# TRY IT
Once the line holding "According to GGA-PBEsol, Ge" is found in the listing below, write it out and each later line exactly, up to and including the one holding "Computed values".

# EXTRACTED ENTRIES
▼▼▼

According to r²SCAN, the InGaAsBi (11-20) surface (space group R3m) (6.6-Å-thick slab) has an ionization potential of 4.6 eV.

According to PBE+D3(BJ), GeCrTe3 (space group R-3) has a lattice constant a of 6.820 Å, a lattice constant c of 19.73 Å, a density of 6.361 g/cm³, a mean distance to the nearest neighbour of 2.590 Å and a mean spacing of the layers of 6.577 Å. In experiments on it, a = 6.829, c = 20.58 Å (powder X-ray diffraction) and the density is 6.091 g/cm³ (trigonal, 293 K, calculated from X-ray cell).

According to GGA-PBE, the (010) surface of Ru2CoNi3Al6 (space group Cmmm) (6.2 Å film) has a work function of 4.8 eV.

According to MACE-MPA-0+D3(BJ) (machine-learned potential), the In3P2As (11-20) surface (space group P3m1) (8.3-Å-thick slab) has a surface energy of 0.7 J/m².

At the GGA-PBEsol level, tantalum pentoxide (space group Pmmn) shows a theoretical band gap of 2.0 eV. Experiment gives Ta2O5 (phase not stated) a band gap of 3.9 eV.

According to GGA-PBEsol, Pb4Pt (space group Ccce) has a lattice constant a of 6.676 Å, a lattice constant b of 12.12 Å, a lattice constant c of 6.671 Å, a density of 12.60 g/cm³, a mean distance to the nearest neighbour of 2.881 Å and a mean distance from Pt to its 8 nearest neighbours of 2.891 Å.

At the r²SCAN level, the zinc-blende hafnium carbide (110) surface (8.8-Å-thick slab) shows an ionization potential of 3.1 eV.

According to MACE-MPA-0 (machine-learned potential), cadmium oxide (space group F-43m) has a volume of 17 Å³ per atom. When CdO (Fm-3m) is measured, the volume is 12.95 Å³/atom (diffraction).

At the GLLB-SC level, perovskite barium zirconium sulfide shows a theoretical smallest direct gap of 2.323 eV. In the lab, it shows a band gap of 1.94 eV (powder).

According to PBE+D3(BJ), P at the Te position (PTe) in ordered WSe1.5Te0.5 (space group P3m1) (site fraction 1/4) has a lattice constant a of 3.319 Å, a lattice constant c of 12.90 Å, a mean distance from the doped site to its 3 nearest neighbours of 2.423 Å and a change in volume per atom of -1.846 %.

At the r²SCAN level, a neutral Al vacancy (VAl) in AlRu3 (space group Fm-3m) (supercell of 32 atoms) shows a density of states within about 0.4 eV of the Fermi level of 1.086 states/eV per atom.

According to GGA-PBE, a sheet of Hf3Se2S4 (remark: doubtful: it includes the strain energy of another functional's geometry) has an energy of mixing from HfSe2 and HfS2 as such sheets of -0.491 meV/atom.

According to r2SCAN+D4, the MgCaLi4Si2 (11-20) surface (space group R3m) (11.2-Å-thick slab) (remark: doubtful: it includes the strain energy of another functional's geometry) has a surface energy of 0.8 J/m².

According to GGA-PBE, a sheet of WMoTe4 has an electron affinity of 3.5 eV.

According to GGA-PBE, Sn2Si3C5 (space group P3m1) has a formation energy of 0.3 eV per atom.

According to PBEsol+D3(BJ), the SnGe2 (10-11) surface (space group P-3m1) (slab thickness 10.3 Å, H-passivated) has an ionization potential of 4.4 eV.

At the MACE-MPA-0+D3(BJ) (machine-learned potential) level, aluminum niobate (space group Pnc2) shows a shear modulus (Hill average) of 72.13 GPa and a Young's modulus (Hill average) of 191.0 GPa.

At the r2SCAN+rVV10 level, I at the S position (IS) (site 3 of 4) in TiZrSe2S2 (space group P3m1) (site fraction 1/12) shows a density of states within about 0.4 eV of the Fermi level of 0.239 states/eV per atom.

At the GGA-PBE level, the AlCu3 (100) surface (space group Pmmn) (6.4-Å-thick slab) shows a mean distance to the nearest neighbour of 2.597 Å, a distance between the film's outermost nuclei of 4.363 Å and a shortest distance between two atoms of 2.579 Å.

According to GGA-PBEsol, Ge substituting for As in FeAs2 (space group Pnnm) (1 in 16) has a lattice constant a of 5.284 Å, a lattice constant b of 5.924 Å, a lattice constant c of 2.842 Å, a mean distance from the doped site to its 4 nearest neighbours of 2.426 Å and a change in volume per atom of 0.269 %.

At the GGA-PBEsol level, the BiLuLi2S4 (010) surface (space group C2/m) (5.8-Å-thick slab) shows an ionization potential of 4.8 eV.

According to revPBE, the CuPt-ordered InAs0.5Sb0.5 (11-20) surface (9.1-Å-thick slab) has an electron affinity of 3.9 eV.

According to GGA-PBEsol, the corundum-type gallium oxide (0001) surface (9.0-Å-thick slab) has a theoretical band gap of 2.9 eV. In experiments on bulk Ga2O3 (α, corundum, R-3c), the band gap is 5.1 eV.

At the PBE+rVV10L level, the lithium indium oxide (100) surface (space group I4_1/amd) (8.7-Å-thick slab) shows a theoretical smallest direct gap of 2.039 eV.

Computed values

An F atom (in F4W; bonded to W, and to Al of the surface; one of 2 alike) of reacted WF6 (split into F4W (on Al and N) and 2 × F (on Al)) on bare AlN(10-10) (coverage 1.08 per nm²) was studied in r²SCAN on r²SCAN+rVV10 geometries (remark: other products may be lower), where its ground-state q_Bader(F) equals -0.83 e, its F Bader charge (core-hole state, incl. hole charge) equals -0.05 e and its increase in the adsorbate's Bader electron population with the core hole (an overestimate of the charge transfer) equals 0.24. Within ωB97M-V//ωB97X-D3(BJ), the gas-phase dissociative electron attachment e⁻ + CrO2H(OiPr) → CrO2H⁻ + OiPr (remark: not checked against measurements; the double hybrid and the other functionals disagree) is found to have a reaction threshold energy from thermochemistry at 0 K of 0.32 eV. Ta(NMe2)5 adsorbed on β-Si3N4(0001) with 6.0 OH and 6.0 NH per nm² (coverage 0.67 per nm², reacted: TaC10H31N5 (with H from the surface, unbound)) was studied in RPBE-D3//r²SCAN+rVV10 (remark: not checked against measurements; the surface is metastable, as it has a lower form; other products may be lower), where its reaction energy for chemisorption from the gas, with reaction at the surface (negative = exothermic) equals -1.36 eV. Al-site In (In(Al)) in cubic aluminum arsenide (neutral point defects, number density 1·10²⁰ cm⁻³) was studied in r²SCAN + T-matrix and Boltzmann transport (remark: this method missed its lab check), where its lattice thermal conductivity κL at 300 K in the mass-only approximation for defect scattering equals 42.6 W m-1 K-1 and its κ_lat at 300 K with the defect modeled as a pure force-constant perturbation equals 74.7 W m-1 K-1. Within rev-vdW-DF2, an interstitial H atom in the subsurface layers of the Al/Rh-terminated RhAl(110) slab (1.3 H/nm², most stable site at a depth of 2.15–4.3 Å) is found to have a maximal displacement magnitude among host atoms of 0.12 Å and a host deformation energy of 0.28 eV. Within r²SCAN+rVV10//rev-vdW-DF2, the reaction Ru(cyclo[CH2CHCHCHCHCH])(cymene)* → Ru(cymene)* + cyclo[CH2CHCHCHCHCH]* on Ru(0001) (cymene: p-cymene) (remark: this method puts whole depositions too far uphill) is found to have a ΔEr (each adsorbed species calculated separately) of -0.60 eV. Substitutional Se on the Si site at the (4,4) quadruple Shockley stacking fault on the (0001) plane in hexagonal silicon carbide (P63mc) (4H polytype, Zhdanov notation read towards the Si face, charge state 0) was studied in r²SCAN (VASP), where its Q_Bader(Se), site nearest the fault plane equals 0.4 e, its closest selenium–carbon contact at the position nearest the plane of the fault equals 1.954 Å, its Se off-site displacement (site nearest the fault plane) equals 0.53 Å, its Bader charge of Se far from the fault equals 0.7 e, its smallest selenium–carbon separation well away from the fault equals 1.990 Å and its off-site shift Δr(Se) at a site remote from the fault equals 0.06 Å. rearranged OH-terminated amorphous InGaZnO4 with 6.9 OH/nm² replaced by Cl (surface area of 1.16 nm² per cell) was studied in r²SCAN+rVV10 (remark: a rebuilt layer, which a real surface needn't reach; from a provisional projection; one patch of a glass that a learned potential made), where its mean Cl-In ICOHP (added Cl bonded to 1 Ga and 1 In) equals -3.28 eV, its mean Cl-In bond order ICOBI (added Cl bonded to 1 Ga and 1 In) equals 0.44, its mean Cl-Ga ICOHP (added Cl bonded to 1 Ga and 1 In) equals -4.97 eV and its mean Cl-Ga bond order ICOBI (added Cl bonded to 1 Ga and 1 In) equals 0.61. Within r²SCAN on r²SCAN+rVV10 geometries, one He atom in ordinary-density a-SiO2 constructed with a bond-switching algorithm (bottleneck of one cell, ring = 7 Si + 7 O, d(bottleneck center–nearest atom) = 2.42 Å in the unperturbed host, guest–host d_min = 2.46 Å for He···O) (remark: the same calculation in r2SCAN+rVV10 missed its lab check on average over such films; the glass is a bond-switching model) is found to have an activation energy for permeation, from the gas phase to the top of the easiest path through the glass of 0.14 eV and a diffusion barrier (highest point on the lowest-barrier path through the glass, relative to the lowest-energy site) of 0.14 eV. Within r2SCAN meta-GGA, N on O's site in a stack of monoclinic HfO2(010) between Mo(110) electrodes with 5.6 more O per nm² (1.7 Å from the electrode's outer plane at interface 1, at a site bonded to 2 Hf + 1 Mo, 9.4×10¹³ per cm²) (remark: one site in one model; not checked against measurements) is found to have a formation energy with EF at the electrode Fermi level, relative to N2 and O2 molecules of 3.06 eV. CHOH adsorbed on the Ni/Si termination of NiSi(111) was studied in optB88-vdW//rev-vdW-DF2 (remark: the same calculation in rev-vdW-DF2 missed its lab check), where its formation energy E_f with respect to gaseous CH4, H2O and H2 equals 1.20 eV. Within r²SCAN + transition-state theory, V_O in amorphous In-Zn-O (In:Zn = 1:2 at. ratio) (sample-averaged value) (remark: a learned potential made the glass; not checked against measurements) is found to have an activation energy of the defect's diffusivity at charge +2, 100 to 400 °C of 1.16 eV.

▲▲▲

# WRITTEN ANSWER
According to GGA-PBEsol, Ge substituting for As in FeAs2 (space group Pnnm) (1 in 16) has a lattice constant a of 5.284 Å, a lattice constant b of 5.924 Å, a lattice constant c of 2.842 Å, a mean distance from the doped site to its 4 nearest neighbours of 2.426 Å and a change in volume per atom of 0.269 %.

At the GGA-PBEsol level, the BiLuLi2S4 (010) surface (space group C2/m) (5.8-Å-thick slab) shows an ionization potential of 4.8 eV.

According to revPBE, the CuPt-ordered InAs0.5Sb0.5 (11-20) surface (9.1-Å-thick slab) has an electron affinity of 3.9 eV.

According to GGA-PBEsol, the corundum-type gallium oxide (0001) surface (9.0-Å-thick slab) has a theoretical band gap of 2.9 eV. In experiments on bulk Ga2O3 (α, corundum, R-3c), the band gap is 5.1 eV.

At the PBE+rVV10L level, the lithium indium oxide (100) surface (space group I4_1/amd) (8.7-Å-thick slab) shows a theoretical smallest direct gap of 2.039 eV.

Computed values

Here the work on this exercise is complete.